As for bombers, there were formations, flights, threes, twos and even singles
who probably couldn’t find their formations and went anyway by themselves. There
were fighters (ours) by the hundreds from the ground up strafing, dive bombing,
patrolling, and escorting. Any Jerry pilot who came up in that stuff was either
crazy or had a gun in his back. I never saw one. I saw a destroyer hit and after
the stern was under water the forward turrets were still firing. The Libs had
the south beaches in the Arromanches area. Four-hundred-odd of us Marauders had
the west beaches along the course I have drawn.
Our only worry now was flak. At 6,000 feet murderous light flak is deadly. It soon began to come up in showers with red, green, and yellow tracers, pretty to some people, maybe. I shrunk up in my suit of armor like a turtle. A Lib went down on our left, a Marauder went down just in front, then the flak yhower shifted, thank God. There were so many of us they didn’t know who to shoot at next Bombs away and we dumped our load on gun positions where I marked X. Just before we turned right I looked back and saw two planes laying a smoke screen just over the water in front of the warships through which the landing craft would come. Our last plane dropped at 06:22 and at 06:25 our troops were on the beaches. The explosions of our own bombs rocked us so, both Schober and I thought we were hit We had never felt them before.
On the way out to Granville we could see gliders and parachutes on the ground,
red, green, and white ones that looked like poppies growing in a garden from our
height. I wondered where those guys were and how they were doing. The panorama
ended when we ran into heavy rain again, sleet, and cloud that herded us
together like sheep for safety. We had to go down where we could see, and not
stumble over the flak-infested Jersey and Guernsey Islands. Dodging them we went
back low over the water forced down by the clouds passing over every type of
vessel by the hundreds on their way to the beachhead.
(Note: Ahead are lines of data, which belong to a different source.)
Simulation summary

| formula | symmetry | case | method | remark | surface energy per unit area [J/m2] | observed |
|---|---|---|---|---|---|---|
| Y<sub>2</sub>O<sub>3</sub>(0001) surface | #167 | t<sub>film</sub> = 10.1 Å | DFT (LDA) | doubtful: it includes the strain energy of another functional's geometry | 1.68 | Y2O3 (cubic, Ia-3): mean surface energy = 1.66 J/m² (surface enthalpy) |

* (0001) Lu₂In surface (P6₃/mmc, no. 194), terminated by LuIn over Lu and, on the other side, terminated by Lu over LuIn: r²SCAN mean specific surface energy 1.28 J m-2, isotropic part of the mean tensile surface stress 1.1 N/m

DFT results

Cr5B2Si (I4/mcm) | PBE | unit cell dimension a 5.589 Å | c lattice constant 10.36 Å
YScGa$_4$N$_6$ (Cm, no. 8), biaxially strained by +0.8% in the (100) plane | r2SCAN | m$_h$* (harmonic average over directions) 1.340 m0 | E$_{strain}$ 1.068 meV atom⁻¹ | mean in-plane normal stress in the tension-positive convention 1.853 GPa
CrZrCN (R3m), on the lattice of CrTiCN | PBE | c-axis Drude plasma frequency 5.155 eV | product of resistivity and electron mean free path, averaged over directions 9.588 10⁻¹⁶ Ω m² | (ρλ)_ab 10.53 10⁻¹⁶ Ω m² | c-axis resistivity–mean free path product 8.130 10⁻¹⁶ Ω m²
VOCl$_3$ (P4$_2$/mnm, no. 136), P = 1.5 GPa | rev-vdW-DF2 | electron effective mass m* 1.45 m0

Calculated properties

r²SCAN+rVV10 predicts that an isolated Pt adatom on Mo(110) has a shortest distance to an Mo atom at the most stable adsorption site of 2.51 Å, a Δz from the clean surface's topmost atom, at the most stable binding site of 1.89 Å, a Bader charge at the most stable site of -0.81 e and an absolute value of the Hirshfeld-projected spin moment on the adatom, most stable site of 0.00 Bohr magnetons.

DFT results

Task: estimate the ωB97X-D3(BJ) result for gaseous Mg(CF3)Cl⁺ (doublet, cation of: chloro(trifluoromethyl)magnesium).
Answer: Hirshfeld atomic charge of Mg 0.96 e, Hirshfeld charge on the CF₃ group 0.28 e, Hirshfeld atomic charge of Cl -0.24 e, integrated spin density on the Mg atom (Hirshfeld partitioning) 0.14, Hirshfeld ρ_spin(CF3) 0.83 and integrated spin density on the Cl atom (Hirshfeld partitioning) 0.02

Q: What does ωB97X-D3(BJ) give for gaseous MgH(OEt)⁻ (doublet, anion of: ethoxohydridomagnesium)?
A: The Hirshfeld atomic charge of Mg is -0.09 e, the Hirshfeld charge of the lone H atom attached to the central Mg atom is -0.32 e, the Hirshfeld charge of the OEt ligand is -0.59 e, the integrated spin density on the Mg atom (Hirshfeld partitioning) is 0.83, the Hirshfeld spin density on the terminal H of the central Mg atom is 0.07 and the Hirshfeld (stockholder) spin population on the OCH₂CH₃ ligand is 0.10.

Task: estimate the ωB97X-D3(BJ) result for gaseous MgF(OH)⁻ (doublet, anion of: fluoro(hydroxo)magnesium).
Answer: Hirshfeld atomic charge of Mg -0.01 e, Hirshfeld atomic charge of F -0.50 e, charge on the hydroxy group from Hirshfeld population analysis -0.49 e, integrated spin density on the Mg atom (Hirshfeld partitioning) 0.90, integrated spin density on the F atom (Hirshfeld partitioning) 0.03 and integrated spin density on the OH ligand (Hirshfeld partitioning) 0.07

Q: What does ωB97X-D3(BJ) give for gaseous MgH(NMe2)⁻ (doublet, anion of: (dimethylamido)hydridomagnesium)?
A: The Hirshfeld atomic charge of Mg is -0.09 e, the Hirshfeld charge of the lone H atom attached to the central Mg atom is -0.32 e, the Hirshfeld charge of the dimethylamido group is -0.60 e, the integrated spin density on the Mg atom (Hirshfeld partitioning) is 0.83, the Hirshfeld spin density on the terminal H of the central Mg atom is 0.06 and the NMe2 Hirshfeld spin population is 0.11.

Q: What does ωB97X-D3(BJ) give for gaseous MgCl(NHtBu)⁺ (doublet, cation of: (tert-butylamido)chloromagnesium)?
A: The Hirshfeld atomic charge of Mg is 0.75 e, the Hirshfeld atomic charge of Cl is -0.30 e, the Hirshfeld charge on the tert-butylamido ligand is 0.55 e, the integrated spin density on the Mg atom (Hirshfeld partitioning) is 0.04, the integrated spin density on the Cl atom (Hirshfeld partitioning) is 0.00 and the Hirshfeld spin population on the tert-butylamido ligand is 0.96.

Task: estimate the ωB97X-D3(BJ) result for gaseous MgEt(OH) (name: ethyl(hydroxo)magnesium).
Answer: Hirshfeld atomic charge of Mg 0.70 e, Hirshfeld charge on the ethyl group -0.30 e and charge on the hydroxy group from Hirshfeld population analysis -0.40 e

Q: What does ωB97X-D3(BJ) give for gaseous Mg(NEt2)(OH)⁺ (doublet, cation of: (diethylamido)(hydroxo)magnesium)?
A: The Hirshfeld atomic charge of Mg is 0.78 e, the sum of Hirshfeld atomic charges over the diethylamido ligand is 0.56 e, the charge on the hydroxy group from Hirshfeld population analysis is -0.35 e, the integrated spin density on the Mg atom (Hirshfeld partitioning) is 0.03, the Hirshfeld spin population ρs(NEt₂) is 0.96 and the integrated spin density on the OH ligand (Hirshfeld partitioning) is 0.00.

Task: estimate the ωB97X-D3(BJ) result for gaseous MgEt2⁻ (doublet, anion of: diethylmagnesium).
Answer: Hirshfeld atomic charge of Mg 0.01 e, least positive Hirshfeld charge on one ethyl ligand -0.51 e, most positive Hirshfeld charge on one ethyl ligand -0.49 e, integrated spin density on the Mg atom (Hirshfeld partitioning) 0.79, lowest Hirshfeld spin population on one ethyl ligand 0.09 and highest Hirshfeld spin population on one ethyl ligand 0.12

Task: estimate the ωB97X-D3(BJ) result for gaseous MgCp2 (name: bis(cyclopentadienyl)magnesium).
Answer: Hirshfeld atomic charge of Mg 0.49 e and Hirshfeld fragment charge of each Cp -0.24 e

As one gunner said, “It
was the longest queue he had seen in the E.T.O.” Back at base the crews prepared
to go again and that’s the way it’s been ever since.
It was some spectacle, Jess, and let’s hope this is the beginning of the end we have been waiting for. We feel it was miraculous that as many Marauders as did got to the target and hit it, and we are glad we were able to make it easier for the boys on the ground. That was the worst weather in which I have ever flown a mission but it was worth it and more. We are happy that the initial stages of the invasion went well and we are confident that it will continue that way. We could double our part now if the weather were better and hope for a clear stretch soon, but the morale is high and that will make a big difference.
(Editor’s Note: The August Newsletter Part I of this story brought us a letter from his wife, Jessie, that Douglas H. McKellar past away in June. 2000. We are happy that we published his story, but sorry it wasn’t sooner so he could have read it His family can always be proud of him for his wartime contributions).